Radio waves produced during solar flare eruptions on the Sun can cripple the Global Positioning System (GPS) and other communication technologies here on Earth, scientists say.
The finding, announced today at the first Space Weather Enterprise Forum in Washington D.C., was confirmed during an exceptionally strong solar eruption last December that produced 20,000 times more radio emissions than the Sun does normally.
During solar flares, high-energy electrons are injected into the Sun's upper atmosphere. Radio waves are produced during this process and some of them propagate toward Earth. The solar radio waves, which cover a broad frequency range, act like noise that interferes with frequencies used by GPS and other navigational systems.
On December 6, 2006, a solar flare created the most intense solar radio burst ever recorded.

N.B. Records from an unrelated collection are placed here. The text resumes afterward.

# ML estimates for real and hypothetical materials

ML-HSE06+SOC run on Si0.875Ge0.125/Si0.1875Ge0.8125 on Si0.25Ge0.75(110) (remark: this method failed a lab check) finished: VBO (Si0.875Ge0.125 relative to Si0.1875Ge0.8125) = -0.43 eV
an ML model of a learned potential run on Se0.43Te0.34Ge0.23 glass finished: density (d) = 4.58 g/cm3
ML-r2SCAN+rVV10 with HSE06 band edges run on La(001) on GaN(11−20) (wurtzite structure) finished: n-type barrier height = 1.06 eV
ML-r2SCAN+rVV10 run on As2Pb (P4/nmm) finished: bulk modulus B0 = 42.5 GPa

Predictions of a model fitted to DFT for materials that may not exist (not first-principles results):

With ML-r2SCAN+rVV10, we obtain for LiCsTeCl$_6$ (P312) a hole effective mass of 17.7 m_0.
Calculations on Ni on Ga's site in AgGaSiS4 (I-4) with ML-r2SCAN with HSE06 band edges (remark: further charges may be stable) yield a (0/-) CTL above the VBM of 1.20 eV.
Calculations on the β-Ga$_2$O$_3$(100)/ZrW$_2$ interface with ML-r2SCAN with HSE06 band edges (remark: this method failed a lab check) yield a Schottky barrier to the conduction band of 0.23 eV.
With ML-r2SCAN+rVV10 with HSE06 band edges, we obtain for Pm-3m YMg(110) on F-43m TiNiSn(110) (remark: this method failed a lab check) a Schottky barrier to the conduction band of 0.05 eV.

Machine-learning estimates

[ML-r²SCAN+rVV10] 4H SiC(10-10)/trigonal CaZn2As2(10-11) (remark: this method failed a lab check): ideal work of separation = 1.4 J/m²
[ML-r²SCAN+rVV10] Fm-3m LaS(100) on P-3m1 CaMg2Sb2(0001) (remark: this method failed a lab check): ideal work of separation = 0.9 J/m²
[ML-r²SCAN+rVV10] Pnma NiGe(001) on R-3m GeSb2Te4(0001) (remark: this method failed a lab check): ideal work of separation = 0.7 J/m²
[ML-r²SCAN+rVV10] orthorhombic YSi(010)/cubic GaAs(110) (remark: this method failed a lab check): ideal work of separation = 1.4 J/m²
[ML-r²SCAN+rVV10] tetragonal MoSi2(101)/D03 LaMg3(100) (remark: this method failed a lab check): ideal work of separation = 2.6 J/m²
[ML-r²SCAN+rVV10] cubic Laves phase HfMo2(111)/cubic ZrRu(100) (remark: this method failed a lab check): ideal work of separation = 5.6 J/m²
[ML-r²SCAN+rVV10] orthorhombic NdRhO3(001)/rhombohedral AlF3(10-11) (remark: this method failed a lab check): ideal work of separation = 2.0 J/m²
[ML-r²SCAN+rVV10] rhombohedral CdCl2(0001)/A15 Nb3Te(110) (remark: this method failed a lab check): ideal work of separation = 1.5 J/m²
[ML-r²SCAN+rVV10] orthorhombic Sr2In2O5(100)/trigonal HfS2(0001) (remark: this method failed a lab check): ideal work of separation = 1.0 J/m²
[ML-r²SCAN+rVV10] P21/c La2SiO5(010) on I-42m Cu2ZnSiTe4(001) (remark: this method failed a lab check): ideal work of separation = 0.6 J/m²
[ML-r²SCAN+rVV10] C49 ZrSi2(010)/hexagonal Hf5Si3(10-10) (remark: this method failed a lab check): ideal work of separation = 4.6 J/m²
[ML-r²SCAN+rVV10] orthorhombic CaSc2O4(001)/hexagonal AlB2(10-11), fit 3 (remark: this method failed a lab check): ideal work of separation = 1.6 J/m²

Estimates, from a fitted model

# ML-estimated modulus of compression [GPa]; ML-estimated indentation hardness [GPa]; ML-estimated Debye temperature [K]
Sm2ScSn2BiO10: 165 9.4 436
Cd0.93Ga0.07O: 140 4.08 327
O3SmYb: 153 8.8 395
Cs3.96K0.04SnO4: 29.2 1.81 160
nickel mononitride: 200 6.9 523
CuNa3(RhO3)2: 105 6.3 400
NaPb2: 29.4 0.51 122
Ce2MnSe4: 60 2.43 220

# Neural-network predictions for materials that may not exist (not calculations)

## a-HfO2 covered by largely disordered Cu3Ta
ML-r2SCAN meta-GGA results
remark: a learned potential made the glass
unrelaxed work of separation: 2.7 J/m²

## Y3BiS6 in R-3, (10-14) surface, from the bulk band edges
ML-HSE06 hybrid DFT results
ionization potential: 6.0 eV

## Ba4RaF10 in I4/m, (110) surface, from the bulk band edges
ML-HSE06 hybrid DFT results
ionization potential: 8.0 eV

## Zn2Mg2RbSb3 in Pmmm
ML-r2SCAN+rVV10 results
hole mass: 0.4 m_e

## amorphous zinc tellurium gallium tin oxide (Te/(Zn+Te+Ga+Sn) = 0.26, Ga/(Zn+Te+Ga+Sn) = 0.24, Sn/(Zn+Te+Ga+Sn) = 0.22)
ML-r2SCAN+rVV10 results
remark: a learned potential made the glass
Young's modulus: 84 GPa

## Ni2MnSn in Fm-3m
ML-r2SCAN meta-GGA results
shear modulus: 43 GPa

## ruthenium aluminide (110) on top of Mo-terminated strontium molybdate(IV) (001)
ML-r2SCAN+rVV10 results
remark: this method failed a lab check
work of separation: 2.5 J/m²

## Cu(111) on CaO(001) (rock salt structure)
ML-r2SCAN+rVV10 results
remark: this method failed a lab check
work of separation: 0.9 J/m²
Estimates, from a fitted model

Columns: ML-estimated enthalpy of formation [eV/at.]; ML-estimated thermal conductivity [W/mK]; ML-estimated Debye temperature [kelvin]; ML-estimated volume per atom [Å³]; ML-estimated shear modulus [gigapascals]
PAg4BrO4, -1.12 0.72 187 15.72 14
SiNi4, -0.37 26.2 415 10.75 78
LiCaF3, -3.82 3.76 548 11.06 44
Sm3ScO6, -3.85 3.44 422 14.70 67
CsPbI1.15Br1.85, -1.29 0.252 113 41.3 7.2
TiCuSe2, -0.89 1.53 239 19.19 29
La5Rh4, -0.69 6.4 168 25.1 19
LiNF4, -1.46 1.35 258 12.15 7.8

ML-r2SCAN predicts that monoclinic AsKSiTe [P21/c, No. 14] has a Tr(κL)/3 of the isotopically pure material at 300 K (BTE, r2SCAN functional) of 0.65 W/(m K). ML-r2SCAN predicts that Cr6SiAg6O23 [Cm] (at 300 K) has an isotopically pure lattice thermal conductivity of 0.65 W/(m K).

Neural-network predictions for real and hypothetical materials

At the ML-HSE06 level, triclinic Cl8 Cs1 Ge2 Y1 (P$\bar{1}$) shows an estimated SOC-corrected band gap of 4.36 eV.
According to ML-HSE06, TlCo6Lu2Ta3O18 (C2/m) has an estimated SOC-corrected band gap of 3.10 eV.
According to ML-HSE06, triclinic Bi7 Ga9 O18 Se7 Zn1 (P$\bar{1}$) has an estimated SOC-corrected band gap of 2.53 eV.
At the ML-HSE06 level, trigonal Br2 Mg1 (P$\bar{3}$m1) shows an estimated SOC-corrected band gap of 5.49 eV.
At the ML-HSE06 level, NaAg2AcBi2 (P-3m1) shows an estimated SOC-corrected band gap of 0.00 eV.
At the ML-HSE06 level, rhombohedral Br8 Ca1 Cs6 (R$\bar{3}$) shows an estimated SOC-corrected band gap of 5.26 eV.
According to ML-r2SCAN, tetragonal Ag1 In1 Ir2 Ti2 (P4/mmm) has an estimated SOC-corrected band gap of 0.00 eV.
According to ML-r2SCAN, orthorhombic Ba1 Ga3 Pt1 (Cmcm) has an estimated SOC-corrected band gap of 0.00 eV.
According to ML-HSE06, triclinic C$_{12}$H$_{14}$Se$_2$S (P$\bar{1}$) has an estimated SOC-corrected band gap of 2.77 eV.
At the ML-HSE06+D3 level, orthorhombic Mo3 S5 Se1 (Cmc2$_1$) shows an estimated SOC-corrected band gap of 1.31 eV.
At the ML-r2SCAN+rVV10 level, orthorhombic Au1 Rb1 Te1 (Cmcm) shows an estimated SOC-corrected band gap of 1.69 eV.
At the ML-r2SCAN level, orthorhombic Cu4 Hf1 Pt6 Sb1 Ti1 (Cmcm) shows an estimated SOC-corrected band gap of 0.00 eV.
At the ML-HSE06 level, Na3ErBeSe4 (P-4m2) (remark: 4f levels left out) shows an estimated SOC-corrected band gap of 3.00 eV.
At the ML-r2SCAN level, Cs7BaAlSb14O46 (P-1) shows an estimated SOC-corrected band gap of 2.39 eV.
At the ML-HSE06 level, orthorhombic Bi1 Cs1 O8 W2 (Pccm) shows an estimated SOC-corrected band gap of 3.71 eV.
According to ML-r2SCAN, monoclinic Ge5 La5 Pd2 (Cm) has an estimated SOC-corrected band gap of 0.00 eV.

Using equipment built at Cornell University, scientists made the first quantitative measurements of how solar radio bursts affect GPS receivers.
"This solar radio bursts occurred during the solar minimum, yet produced as much as 10 times more radio noise than the previous record," said Dale Gary, a physicist at the New Jersey Institute of Technology. "This was enough to swamp GPS receivers over the entire sunlit side of Earth."
The scientists predict that larger solar radio bursts, expected during heightened periods of solar activity, called the solar maximum, will disrupt GPS receiver operations even further.
"The size and timing of this burst were completely unexpected and the largest ever detected," said Anthea Coster of the MIT Haystack Observatory. "We do not know how often we can expect solar radio bursts of this size or even larger."